Your objective:
Repeat the listing exactly, line by line.

Data excerpt:
--- --- ---
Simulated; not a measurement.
{"formula": "Rb2CuBrCl3", "space_group": "Aea2", "property": "magnetic ground state among collinear orders", "method": {"name": "r²SCAN+rVV10", "program": "dft", "known_error": "On insulators without a U in our tests, it told rightly whether a magnet has a net moment or is an antiferromagnet in 124 of 135, missed measured ordered moments by 0.4 μB on average, and gave an order to 9 of 22 that really have none. Its competing phases and elements may have used any of our builds. Put on one zero, their energies agreed within 0.13 meV per atom in nine of ten, but about one magnetic run in fifty ended in another state."}, "notes": ["The moments are spins alone, and a site's is that within a sphere whose radius is about 0.4 of its atom's shortest bond.", "A label such as Cl1 counts that element's sites, in the structure's order.", "Without a U, the gap in r²SCAN+rVV10 of a compound with moments on an open d shell can be several times too narrow."], "caution": "Some of these results are doubtful; see the notes after them.", "values": {"magnetic_order": "antiferromagnetic", "kind_of_order_is_decided_in_this_method": false, "net_moment_μB_per_formula_unit": 0.0, "site_moments_μB": {"Cu": [0.57, -0.57], "Br": [0.09, -0.09], "Cl1": [0.09, -0.09], "Cl2": [0.08, -0.08]}, "list_of_orders": [{"order": "the ground state's order (spins opposed in none of the Cu–Cu pairs at 5.01 Å and all at 8.72 Å)", "energy_meV_per_magnetic_atom": -0.4}, {"order": "parallel spins", "energy_meV_per_magnetic_atom": 0}, {"order": "spins opposed in 1/4 of the Cu–Cu pairs at 5.01 Å and 3/4 at 8.72 Å", "energy_meV_per_magnetic_atom": 3.5}, {"order": "spins opposed in half of the Cu–Cu pairs at 5.01 Å and none at 8.72 Å", "energy_meV_per_magnetic_atom": 7.4}, {"order": "spins opposed in all of the Cu–Cu pairs at 5.01 Å and all at 8.72 Å", "energy_meV_per_magnetic_atom": 23}]}, "structure": {"cell": {"a": 7.079, "b": 7.079, "c": 15.933}, "sites": [["Rb", "4a", 0, 0, 0], ["Rb", "4a", 0, 0, 0.274], ["Cu", "4a", 0, 0, 0.6312], ["Br", "4a", 0, 0, 0.7904], ["Cl", "4a", 0, 0, 0.4833], ["Cl", "8b", 0.2263, 0.2263, 0.634]], "relaxed_in": "r²SCAN+rVV10", "starting_structure": "a calculated one from the Materials Project"}, "ground_state": {"method": "r²SCAN+rVV10", "program": "dft", "energy_above_hull_meV_per_atom": 2}, "notes_on_the_results": {"notes": ["By their coarse meshes of k-points, the list's energies can be several meV off.", "The magnetic order is undecided, since the lowest states are too close to rank with confidence. One of them has a net moment of 1.0 μB per formula unit, and the values are for another. Spins are parallel out to 7.08 Å, and opposed in all of the Cu–Cu pairs at 8.72 Å and in none at 10.01 Å. The spins form alternating (001) layers, 8.0 Å apart. The pairs that Cl bridges at over 140° are Cu–Cl–Cu at 5.01 Å (178°), all parallel.", "This is the lowest state found from ten collinear starts. The list's distances and energies, per Cu, are from rougher runs with fewer k-points, on the structure relaxed from parallel spins. With the full k-points, and relaxed only where that promised a gain, this state lies 0.4 meV per Cu below parallel spins. Relaxing this order promised next to no gain, so its structure is the one to which the parallel start relaxed. In the rougher runs, an opposed order at +3.5 meV per Cu has a gap in r²SCAN+rVV10 that is 0.15 eV wider than parallel spins'. The list leaves out further states, from +7.4 up."]}}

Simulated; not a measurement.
{"formula": "TmCoGa5", "space_group": "P4/mmm", "property": "orbital make-up of the electronic states", "method": {"name": "r²SCAN, with Löwdin's projections of the states", "program": "our DFT code", "known_error": "In our tests on 61 crystals, our DFT code and VASP agreed within 0.05 eV on a centre and 1 point on a share nine times in ten, but another choice of orbitals often changes a share by 10 to 60% of itself, and typically moves a centre by 0.1 eV, or by 0.3 for an early metal's d and 0.7 for a metal's p."}, "notes": ["Our DFT code projects the states on free atoms' orbitals, made orthogonal by Löwdin's method, and our own script averages over energy, so counts and shares are approximate.", "A shell's centre is the mean energy of the middle 80% of its filled states, over all its element's atoms, and its marks are the means around their 10% and 90% points. Its count includes its share of the bonds, so a formally empty shell has one too.", "Energies are from the Fermi level, and states are counted down to −12 eV, or −17 for Tm 5d, Ga 4s and Ga 4p. A shell may have gaps between its marks, so its centre is a mean and needn't be a level. Weight in a distant band can pull a mark far out, and the centre too.", "Densities of states are of both spins, and are converged to about 5%, except beside narrow peaks and in dips. Those at the Fermi level are averaged over about 0.1 eV, so beside a steep edge they take in its tail.", "The rest of the states lies in shells that aren't named, such as most elements' outer s, or in no orbital, as between the atoms. Most metals' empty p shells aren't projected on, so their neighbours' counts and shares take in part of that weight.", "The d shell of Tm is wide enough to take in part of the neighbours' states, so its weight in the filled states and at the Fermi level can be too high.", "The remaining notes are on the crystal's structure and ground state.", "Tm is calculated as trivalent, with its 4f electrons held in the core, so their moment and levels are left out. Its PAW file is pslibrary's, regenerated with an added f projector that was set by agreement with VASP."], "values": {"filled_shells": {"Tm 5d": {"electrons_per_atom": 2.6, "centre_eV": -3.15, "lower_mark_eV": -7.4, "upper_mark_eV": -0.8}, "Co 3d": {"electrons_per_atom": 8.0, "centre_eV": -1.86, "lower_mark_eV": -3.4, "upper_mark_eV": -0.8}, "Ga 4s": {"electrons_per_atom": 1.0, "centre_eV": -6.71, "lower_mark_eV": -10.0, "upper_mark_eV": -3.0}, "Ga 4p": {"electrons_per_atom": 2.0, "centre_eV": -3.83, "lower_mark_eV": -8.6, "upper_mark_eV": -1.0}}, "states_at_the_fermi_level_per_eV_per_atom": 0.25, "mean_states_per_eV_per_atom_in_ranges_from_the_fermi_level": {"−1.5 to 0 eV": 0.56, "−0.3 to 0 eV": 0.27, "0 to 0.3 eV": 0.25, "0 to 1.5 eV": 0.37}, "shares_at_the_fermi_level_percent": {"Ga 4p": 45, "Co 3d": 28, "Tm 5d": 16, "Ga 4s": 9, "the rest": 3}, "states_at_the_fermi_level_per_eV_per_atom_of_its_element": {"Tm 5d": 0.28, "Co 3d": 0.51, "Ga 4s": 0.031, "Ga 4p": 0.16}}, "structure": {"cell": {"a": 4.158, "c": 6.7}, "sites": [["Tm", "1a", 0, 0, 0], ["Co", "1b", 0, 0, 0.5], ["Ga", "1c", 0.5, 0.5, 0], ["Ga", "4i", 0, 0.5, 0.3096]], "relaxed_in": "r²SCAN", "starting_structure": "a calculated one from the Materials Project"}, "ground_state": {"method": "r²SCAN", "program": "our DFT code", "energy_above_hull_meV_per_atom": 0, "magnetic_order_without_4f_moments": "none"}, "notes_on_the_results": {"notes": ["Within 1.5 eV of the Fermi level the density of states, per eV and atom and averaged over about 0.1 eV, is highest (1.27) at −1.40 eV. It stays above half of that from −1.73 to −1.12 eV, which reaches beyond those 1.5 eV. Within 1.5 eV of the Fermi level it is lowest (0.24) at +0.15 eV."]}, "run_times": {"this_property": ["Our DFT code, r²SCAN single point with density of states (7 atoms, 486 k-points, 2,560-point k-mesh for the density of states): 40 s on 4 vCPUs (AMD EPYC)."]}}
--- --- ---
Answer area:
Simulated; not a measurement.
{"formula": "Rb2CuBrCl3", "space_group": "Aea2", "property": "magnetic ground state among collinear orders", "method": {"name": "r²SCAN+rVV10", "program": "dft", "known_error": "On insulators without a U in our tests, it told rightly whether a magnet has a net moment or is an antiferromagnet in 124 of 135, missed measured ordered moments by 0.4 μB on average, and gave an order to 9 of 22 that really have none. Its competing phases and elements may have used any of our builds. Put on one zero, their energies agreed within 0.13 meV per atom in nine of ten, but about one magnetic run in fifty ended in another state."}, "notes": ["The moments are spins alone, and a site's is that within a sphere whose radius is about 0.4 of its atom's shortest bond.", "A label such as Cl1 counts that element's sites, in the structure's order.", "Without a U, the gap in r²SCAN+rVV10 of a compound with moments on an open d shell can be several times too narrow."], "caution": "Some of these results are doubtful; see the notes after them.", "values": {"magnetic_order": "antiferromagnetic", "kind_of_order_is_decided_in_this_method": false, "net_moment_μB_per_formula_unit": 0.0, "site_moments_μB": {"Cu": [0.57, -0.57], "Br": [0.09, -0.09], "Cl1": [0.09, -0.09], "Cl2": [0.08, -0.08]}, "list_of_orders": [{"order": "the ground state's order (spins opposed in none of the Cu–Cu pairs at 5.01 Å and all at 8.72 Å)", "energy_meV_per_magnetic_atom": -0.4}, {"order": "parallel spins", "energy_meV_per_magnetic_atom": 0}, {"order": "spins opposed in 1/4 of the Cu–Cu pairs at 5.01 Å and 3/4 at 8.72 Å", "energy_meV_per_magnetic_atom": 3.5}, {"order": "spins opposed in half of the Cu–Cu pairs at 5.01 Å and none at 8.72 Å", "energy_meV_per_magnetic_atom": 7.4}, {"order": "spins opposed in all of the Cu–Cu pairs at 5.01 Å and all at 8.72 Å", "energy_meV_per_magnetic_atom": 23}]}, "structure": {"cell": {"a": 7.079, "b": 7.079, "c": 15.933}, "sites": [["Rb", "4a", 0, 0, 0], ["Rb", "4a", 0, 0, 0.274], ["Cu", "4a", 0, 0, 0.6312], ["Br", "4a", 0, 0, 0.7904], ["Cl", "4a", 0, 0, 0.4833], ["Cl", "8b", 0.2263, 0.2263, 0.634]], "relaxed_in": "r²SCAN+rVV10", "starting_structure": "a calculated one from the Materials Project"}, "ground_state": {"method": "r²SCAN+rVV10", "program": "dft", "energy_above_hull_meV_per_atom": 2}, "notes_on_the_results": {"notes": ["By their coarse meshes of k-points, the list's energies can be several meV off.", "The magnetic order is undecided, since the lowest states are too close to rank with confidence. One of them has a net moment of 1.0 μB per formula unit, and the values are for another. Spins are parallel out to 7.08 Å, and opposed in all of the Cu–Cu pairs at 8.72 Å and in none at 10.01 Å. The spins form alternating (001) layers, 8.0 Å apart. The pairs that Cl bridges at over 140° are Cu–Cl–Cu at 5.01 Å (178°), all parallel.", "This is the lowest state found from ten collinear starts. The list's distances and energies, per Cu, are from rougher runs with fewer k-points, on the structure relaxed from parallel spins. With the full k-points, and relaxed only where that promised a gain, this state lies 0.4 meV per Cu below parallel spins. Relaxing this order promised next to no gain, so its structure is the one to which the parallel start relaxed. In the rougher runs, an opposed order at +3.5 meV per Cu has a gap in r²SCAN+rVV10 that is 0.15 eV wider than parallel spins'. The list leaves out further states, from +7.4 up."]}}

Simulated; not a measurement.
{"formula": "TmCoGa5", "space_group": "P4/mmm", "property": "orbital make-up of the electronic states", "method": {"name": "r²SCAN, with Löwdin's projections of the states", "program": "our DFT code", "known_error": "In our tests on 61 crystals, our DFT code and VASP agreed within 0.05 eV on a centre and 1 point on a share nine times in ten, but another choice of orbitals often changes a share by 10 to 60% of itself, and typically moves a centre by 0.1 eV, or by 0.3 for an early metal's d and 0.7 for a metal's p."}, "notes": ["Our DFT code projects the states on free atoms' orbitals, made orthogonal by Löwdin's method, and our own script averages over energy, so counts and shares are approximate.", "A shell's centre is the mean energy of the middle 80% of its filled states, over all its element's atoms, and its marks are the means around their 10% and 90% points. Its count includes its share of the bonds, so a formally empty shell has one too.", "Energies are from the Fermi level, and states are counted down to −12 eV, or −17 for Tm 5d, Ga 4s and Ga 4p. A shell may have gaps between its marks, so its centre is a mean and needn't be a level. Weight in a distant band can pull a mark far out, and the centre too.", "Densities of states are of both spins, and are converged to about 5%, except beside narrow peaks and in dips. Those at the Fermi level are averaged over about 0.1 eV, so beside a steep edge they take in its tail.", "The rest of the states lies in shells that aren't named, such as most elements' outer s, or in no orbital, as between the atoms. Most metals' empty p shells aren't projected on, so their neighbours' counts and shares take in part of that weight.", "The d shell of Tm is wide enough to take in part of the neighbours' states, so its weight in the filled states and at the Fermi level can be too high.", "The remaining notes are on the crystal's structure and ground state.", "Tm is calculated as trivalent, with its 4f electrons held in the core, so their moment and levels are left out. Its PAW file is pslibrary's, regenerated with an added f projector that was set by agreement with VASP."], "values": {"filled_shells": {"Tm 5d": {"electrons_per_atom": 2.6, "centre_eV": -3.15, "lower_mark_eV": -7.4, "upper_mark_eV": -0.8}, "Co 3d": {"electrons_per_atom": 8.0, "centre_eV": -1.86, "lower_mark_eV": -3.4, "upper_mark_eV": -0.8}, "Ga 4s": {"electrons_per_atom": 1.0, "centre_eV": -6.71, "lower_mark_eV": -10.0, "upper_mark_eV": -3.0}, "Ga 4p": {"electrons_per_atom": 2.0, "centre_eV": -3.83, "lower_mark_eV": -8.6, "upper_mark_eV": -1.0}}, "states_at_the_fermi_level_per_eV_per_atom": 0.25, "mean_states_per_eV_per_atom_in_ranges_from_the_fermi_level": {"−1.5 to 0 eV": 0.56, "−0.3 to 0 eV": 0.27, "0 to 0.3 eV": 0.25, "0 to 1.5 eV": 0.37}, "shares_at_the_fermi_level_percent": {"Ga 4p": 45, "Co 3d": 28, "Tm 5d": 16, "Ga 4s": 9, "the rest": 3}, "states_at_the_fermi_level_per_eV_per_atom_of_its_element": {"Tm 5d": 0.28, "Co 3d": 0.51, "Ga 4s": 0.031, "Ga 4p": 0.16}}, "structure": {"cell": {"a": 4.158, "c": 6.7}, "sites": [["Tm", "1a", 0, 0, 0], ["Co", "1b", 0, 0, 0.5], ["Ga", "1c", 0.5, 0.5, 0], ["Ga", "4i", 0, 0.5, 0.3096]], "relaxed_in": "r²SCAN", "starting_structure": "a calculated one from the Materials Project"}, "ground_state": {"method": "r²SCAN", "program": "our DFT code", "energy_above_hull_meV_per_atom": 0, "magnetic_order_without_4f_moments": "none"}, "notes_on_the_results": {"notes": ["Within 1.5 eV of the Fermi level the density of states, per eV and atom and averaged over about 0.1 eV, is highest (1.27) at −1.40 eV. It stays above half of that from −1.73 to −1.12 eV, which reaches beyond those 1.5 eV. Within 1.5 eV of the Fermi level it is lowest (0.24) at +0.15 eV."]}, "run_times": {"this_property": ["Our DFT code, r²SCAN single point with density of states (7 atoms, 486 k-points, 2,560-point k-mesh for the density of states): 40 s on 4 vCPUs (AMD EPYC)."]}}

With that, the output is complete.